Automated Judicial Decision Making
- IJLLR Journal
- Sep 22, 2024
- 1 min read
Gurjot Singh Chatrath, Symbiosis Law School, NOIDA
ABSTRACT
This research paper explores the realm of integrating artificial intelligence in statutory interpretation and judicial decision-making with a focus on how AI could streamline and make more precise judicial findings and decisions in the legal field. Statutory interpretation is crucial to the application of laws because it requires judges to weigh the legislative intent of what was written against the legal principles that must stand juxtaposed against the socio- economic needs of the people. AI tools can help in the automation of legal research, pattern recognition, and predictive analysis to aid the judge in sifting through all the necessary information and legal precedence to make more informed judgments.
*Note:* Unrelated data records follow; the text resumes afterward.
Within r²SCAN+rVV10, B-doped tetragonal (P42/nmc) HfO2 with B on 6.25% of cation sites and compensating vacancies on 1.56% of O sites (σ = 0, single SQS configuration, Hf30B2O63) (remark: the tetragonal cell is distorted, and is tetragonal only on average) is found to have a mean Born effective charge on B atoms of 2.60 e, a mean Born effective charge on Hf atoms of 5.17 e and a mean Born effective charge on O atoms of -2.55 e.
Within r²SCAN+rVV10, vacancy-compensated B-doped Pca2₁ Hf0.5Zr0.5O2, B on 6.25% of cation sites and vacancies on 1.56% of O sites (σ = 0, single SQS configuration, Hf15Zr15B2O63) is found to have a mean Born effective charge on B atoms of 2.50 e, a mean Born effective charge on Hf atoms of 5.21 e, a mean Born effective charge on Zr atoms of 5.24 e and a mean Born effective charge on O atoms of -2.57 e.
Within r²SCAN+rVV10, B-doped tetragonal (P42/nmc) ZrO2 with B on 6.25% of cation sites and compensating vacancies on 1.56% of O sites (σ = 0, single SQS configuration, Zr30B2O63) (remark: the tetragonal cell is distorted, and is tetragonal only on average) is found to have a mean Born effective charge on B atoms of 2.61 e, a mean Born effective charge on Zr atoms of 5.38 e and a mean Born effective charge on O atoms of -2.64 e.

Computed values

Task: estimate the ωB97X-D3(BJ) result for gaseous SiFBr2I⁺ (doublet, cation of: dibromofluoroiodosilane).
Answer: largest angle subtended at Si by Br and F 115 °, minimum Br-Si-I angle 85 °, largest angle subtended at Si by Br and I 115 ° and ∠F–Si–I 109 °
Simulation summary

a 4-atom Ni cluster on Si(111), with one CH3 on each top Si atom, lowest form found, unreacted with the surface
functional: rev-vdW-DF2
remark: the same calculation in r2SCAN+rVV10 missed its lab check; an atom lies within the surface; may include a change of the surface itself; includes the cost of raising sunken adatoms to the surface; the flat form isn't level
island binding energy per atom with respect to well-separated adatoms (> 0 if bound): -0.06 eV
energy to remove one atom from the cluster as an isolated adatom: -0.75 eV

crystal  space group  case  theory  largest atomic spin magnetic moment [μB]
MnSbS<sub>2</sub>Br  C2/m  spins ferromagnetic  PBE  4.225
Calculated properties

We ran PBE+D3(BJ) on a sheet of W3S4Se2 (No. 8) (4 layers) (remark: doubtful) and found that its electron affinity χ is 3.4 eV.

When the (11-20) surface of In2PSb (No. 160) (4.4 Å film) is calculated with DFT (PBEsol), the electron affinity χ is 3.6 eV.

We ran r2SCAN meta-GGA on the (101) surface of Bi2O2Te (No. 139) (7.7 Å film) and found that its electron affinity χ is 3.2 eV.

We ran rev-vdW-DF2 on a sheet of 1T-PtS2 (3 layers) and found that its electron affinity χ is 5.1 eV.

When the (10-11) surface of Li3Bi (P63/mmc) (11.2 Å film) is calculated with DFT (PBEsol), the electron affinity χ is 2.7 eV.

When a sheet of WMoSe4 (No. 12) (1 layer) is calculated with DFT (PBEsol), the electron affinity χ is 3.8 eV.

Measurements on ZrO2 (phase not stated) find an electron affinity of 2.07 eV. We ran HSE06@PBE on the (100) surface of ferroelectric orthorhombic ZrO2 (8.0 Å film) and found that its electron affinity χ is 2.8 eV.

When the (100) surface of Na2MgCl4 (Pbam) (6.9 Å film) is calculated with PBEsol+D3, the electron affinity χ is 2.3 eV.

We ran DFT (PBEsol) on the (11-20) surface of Cd2SSe (No. 160) (4.2 Å film) and found that its electron affinity χ is 3.8 eV.

When a sheet of CrBr3 is calculated with DFT (PBEsol), the electron affinity χ is 4.6 eV.

We ran revPBE+D3(BJ) on a sheet of InS (R3m) (1 layer) and found that its electron affinity χ is 4.6 eV.

When a sheet of HfZrS4 (No. 12) (2 layers) is calculated with r²SCAN+D3(BJ), the electron affinity χ is 5.2 eV.

We ran HSE06@PBE on the (10-10) surface of Pb6S5Se (No. 164) (7.4 Å film) and found that its electron affinity χ is 4.0 eV.

We ran HSE06 hybrid DFT on the (100) surface of GaAl4Sb5 (No. 44) (6.5 Å film) and found that its electron affinity χ is 4.7 eV.

We ran HSE06 hybrid DFT on a sheet of Al3GaTe2SeS (remark: doubtful) and found that its electron affinity χ is 3.4 eV.

We ran r2SCAN meta-GGA on the (100) surface of CdSn2O3 (No. 12) (9.1 Å film) and found that its electron affinity χ is 2.8 eV.

We ran HSE06@PBE on a sheet of AsPTe3 (No. 12) (3 layers) and found that its electron affinity χ is 4.0 eV.

We ran DFT-LDA on the (001) surface of rutile GeO2 (No. 136) (7.2 Å film) and found that its electron affinity χ is 6.4 eV.

When the (11-20) surface of CdHgS2 (No. 156) (6.3 Å film) is calculated with HSE06@PBE, the electron affinity χ is 4.1 eV.

When a sheet of Ga2SeS (No. 160) (1 layer) is calculated with HSE06@PBE (remark: doubtful), the electron affinity χ is 3.3 eV.

We ran DFT (PBE) on the (100) surface of double perovskite Sr2MgWO6 (No. 87) (11.1 Å film) and found that its electron affinity χ is 3.5 eV.

When the (010) surface of InGa5As6 (Cm) (12.2 Å film) is calculated with DFT-LDA, the electron affinity χ is 4.1 eV.

We ran DFT-LDA on the (010) surface of AlInGa4As6 (No. 8) (12.2 Å film) and found that its electron affinity χ is 4.3 eV.

Measurements on GaN (P63mc) find an electron affinity of 4.1 eV. We ran DFT-LDA on the (110) surface of cubic GaN (8.0 Å film) and found that its electron affinity χ is 4.7 eV.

The research mainly focuses on the promise of AI to improve research for legal scenarios or interpretation of dubious laws. However, it throws forth certain ethical issues, for instance, the issue of bias in AI systems, "black box" problem, and how AI entails social inequalities, unless timely regulated. The paper is of the view that though AI would rationalize the decision-making process, it cannot replace human judges because judgments need moral reasoning besides keeping in view the context of society. Some suggestions suggested as countermeasures include increased transparency, diversified training data for AI, regular auditing for the detection of biases and their mitigation, and so on. AI is viewed more as an aid towards the human judges rather than a replacement, bringing justice and keeping to the base values of fairness and impartiality for everyone involved.
Keywords: artificial intelligence, statutory interpretation, judicial decision- making, predictive analysis, legal research, AI bias, transparency, automated decision-making, ethics in AI.